This will be the last of my Hong Kong travel adventure series, as I'm sure everyone is pretty sick of it by now.
Day 4 of my trip, I found myself a few hours to kill before I had to head to Macau Airport to catch my flight back to Malaysia. In case you're wondering, the only reason why I went to Hong Kong via Macau is because it's a lot cheaper to travel that way.
Last time I was in Macau, all I did was donate unnecessary funds to the Sands Casino. This time round, I decided to do something more productive and pay their town centre a visit.

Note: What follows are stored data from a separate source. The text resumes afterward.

{"formula": "Rb2PtCl6", "sg": "Fm-3m", "case": "electrons", "xc": "HSE06+SOC", "(S²σ/τ)_max at room temperature [×10¹⁰ W/(m K² s)]": 9.8, "(S²σ/τ)_max at T = 600 K [×10¹⁰ W/(m K² s)]": 24, "(S²σ/τ)_max at T = 900 K [×10¹⁰ W/(m K² s)]": 35}
{"formula": "3R-molybdenum ditelluride", "case": "Mo 3d level, reference: molybdenum, in space group 229", "xc": "r²SCAN", "EB measured from E_VBM [eV]": 227.65, "shift in binding energy [eV]": -0.25, "core-level shift excluding final-state screening [eV]": -0.19, "final-state screening contribution to the chemical shift [eV]": -0.06}
{"formula": "OsBaO3", "sg": "Pm-3m, No. 221", "xc": "r²SCAN", "magnetic moment [μ_B/atom]": 0.00}
{"formula": "AuFeF6", "sg": "R-3, No. 148", "xc": "r2SCAN+U", "phonon cut-off frequency ν_max [cm^-1]": 584, "highest longitudinal-optic mode frequency at the Brillouin zone centre [cm^-1]": 578, "⟨ωph⟩ [cm^-1]": 265, "Debye temperature from the mean phonon frequency [K]": 508, "widest phononic band gap [cm^-1]": 41, "zero-point energy [meV/atom]": 49.3}
{"formula": "CsBrF6", "sg": "R-3", "case": "electrons", "xc": "HSE06+SOC", "remark": "The electrons are so heavy that they may hop rather than move in bands, which the calculation assumes", "thermoelectric power (TEP) at 600 K with doping of 1e+18 per cubic centimetre [μV K⁻¹]": -805, "thermoelectric power (TEP) at 600 K with doping of 1e+19 per cubic centimetre [μV K⁻¹]": -606, "thermoelectric power (TEP) at 600 K with doping of 1e+20 per cubic centimetre [μV K⁻¹]": -408, "thermoelectric power (TEP) at 600 K with doping of 1e+21 per cubic centimetre [μV K⁻¹]": -205}
{"formula": "BaCdSbF", "sg": "P4/nmm", "case": "holes", "xc": "r2SCAN+SOC", "remark": "The undoped crystal's own electrons and holes change the coefficient by 10 μV/K or more up to 10¹⁹ per cm³ at 600 K and up to 10¹⁹ at 900 K, and the second set's often at heavier doping and lower temperature too. Those values, of which some even have their sign reversed, hang on the gap, and on giving electrons and holes the same relaxation time. r2SCAN usually makes a gap too narrow. HSE06 gives these bands a gap of 0.65 eV", "thermoelectric power (TEP) at 600 K with doping of 1e+18 per cubic centimetre [μV K⁻¹]": 59, "thermoelectric power (TEP) at 600 K with doping of 1e+19 per cubic centimetre [μV K⁻¹]": 326, "thermoelectric power (TEP) at 600 K with doping of 1e+20 per cubic centimetre [μV K⁻¹]": 160, "thermoelectric power (TEP) at 600 K with doping of 1e+21 per cubic centimetre [μV K⁻¹]": 69}
{"formula": "ordered Mg0.25Zn0.75Se", "sg": "I-42m, No. 121", "xc": "r²SCAN", "elastic constant C11 [GPa]": 81.9, "elastic constant C12 [GPa]": 50.4, "elastic constant C13 [GPa]": 50.5, "elastic constant C33 [GPa]": 81.9, "elastic constant C44 [GPa]": 35.6, "elastic constant C66 [GPa]": 35.6}
{"formula": "monoclinic Mo8O23", "sg": "P2/c, No. 13", "xc": "r2SCAN+U and PBEsol+U", "ε_inf": 8.83, "ionic dielectric constant ε_ion": 12.1, "index of refraction (n)": 2.97, "n_max − n_min": 1.655, "below-bandgap Fresnel reflectance": 0.246, "αel [Å³ per formula unit]": 76.8}
{"formula": "ordered GeSe0.875S0.125", "sg": "P-1, No. 2", "case": "T/K = 300", "xc": "r2SCAN+rVV10", "wavenumber below which vibrational modes carry 50% of the heat current [cm^-1]": 40, "wavenumber below which vibrational modes carry 90% of the heat current [cm^-1]": 86}
{"formula": "cubic YNaK2F6", "case": "free carriers (electrons)", "xc": "HSE06+SOC", "thermoelectric power (TEP) at 900 K with doping of 1e+18 per cubic centimetre [μV K⁻¹]": -561, "thermoelectric power (TEP) at 900 K with doping of 1e+19 per cubic centimetre [μV K⁻¹]": -364, "thermoelectric power (TEP) at 900 K with doping of 1e+20 per cubic centimetre [μV K⁻¹]": -178}
{"formula": "Al2Ge2O7", "sg": "P2_1/c, No. 14", "xc": "r²SCAN", "Froehlich coupling parameter of the electron polaron": 2.21, "electron polaron stabilization energy [meV]": 145, "polaron-renormalized electron effective mass [m0]": 0.61, "mean LO phonon frequency ωLO [meV]": 64}
{"formula": "BaFe2Se3", "sg": "Pmc21", "xc": "r2SCAN+rVV10", "rms displacement of Ba along the a axis at 298 K [Å]": 0.117, "b-axis RMS displacement of Ba at 298 K [Å]": 0.151, "rms displacement of Ba along c at 298 K [Å]": 0.162, "rms displacement of Fe along the a axis at 298 K [Å]": 0.093, "b-axis RMS displacement of Fe at 298 K [Å]": 0.105, "rms displacement of Fe along c at 298 K [Å]": 0.112}
{"formula": "LiIO3", "sg": "P63", "case": "at 300 K", "xc": "r²SCAN", "median MFP of heat-carrying phonons [nm]": 7.4, "median group velocity of heat-carrying phonons [km/s]": 2.2, "median relaxation time of heat-carrying phonons [ps]": 3.3}
{"formula": "CdAlCl4", "sg": "P-1", "xc": "HSE06", "ε_inf": 2.99, "index of refraction (n)": 1.73, "n_max − n_min": 0.047, "below-bandgap Fresnel reflectance": 0.071, "αel [Å³ per formula unit]": 15.2}
{"formula": "Au3Na2RbAs2", "sg": "R-3m, No. 166", "case": "T/K = 300", "xc": "r2SCAN+rVV10", "κph [W m⁻¹ K⁻¹]": 0.62, "isotopically pure κph [W m⁻¹ K⁻¹]": 0.62, "κph with boundary scattering for 100 nm grains [W m⁻¹ K⁻¹]": 0.54, "lattice thermal diffusivity [mm²/s]": 0.37, "CV/V [MJ/(m³ K)]": 1.68, "heat-capacity-weighted anharmonic phonon linewidth as a percentage of frequency": 6.2}
{"formula": "BaMn3(PO4)3", "sg": "Imma", "xc": "r2SCAN+U", "rms displacement of P along the a axis at 298 K [Å]": 0.070, "b-axis RMS displacement of P at 298 K [Å]": 0.070, "rms displacement of P along c at 298 K [Å]": 0.069, "rms displacement of O along the a axis at 298 K [Å]": 0.094, "b-axis RMS displacement of O at 298 K [Å]": 0.092, "rms displacement of O along c at 298 K [Å]": 0.089}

My journey starts at Largo do Senado, the focal point of Macau's historic centre.
If you're a fan of colonial architecture like I am, you'll immediately fall in love with this place at first sight.
Macau is a poor man's version of Europe, but it's buildings are just as every bit as stunning. If I can't afford a European holiday for honeymoon, this will be where I bring my wife next time.
Confirm divorce the next day.
Hey look, it's the Golden Arches™ in Macau!
Wonder what they sell in there.
The Big Mac-au? Hur hur.
The McDonald's here are promoting something I've never seen before called "Fan-tastic". These are rice burgers, where they have glutinous rice patties in place of buns.
The rice burgers come in either chicken or beef version. The beef variety looks more tempting so that's the option I went with.
It really does taste fantastic!
Kinda like bak zhang with teriyaki beef fillings instead. Another way to describe is like eating beef rice without spoon. Definitely a must try if you're in Hong Kong or Macau.
Maccas in Malaysia gotta stop selling whatever bullshit Foldovers and start selling some RICE BURGERS dammit.
Macau is lucky to have some of the most beautiful and well-preserved churches in the region. There's something inexplicably romantic and serene with these old-school churches.
I'm born and raised in a Buddhist household, but I often find myself a lot more fascinated with Christian history instead.
I admit, my fascination in large part is due to conspiracy theories like the Da Vinci Code.
Yes, I know the story is fictional. No, I don't like to be preached to thankyouverymuch.
This is the national monument of Macau, the eerie ruins of St Paul's Cathedral.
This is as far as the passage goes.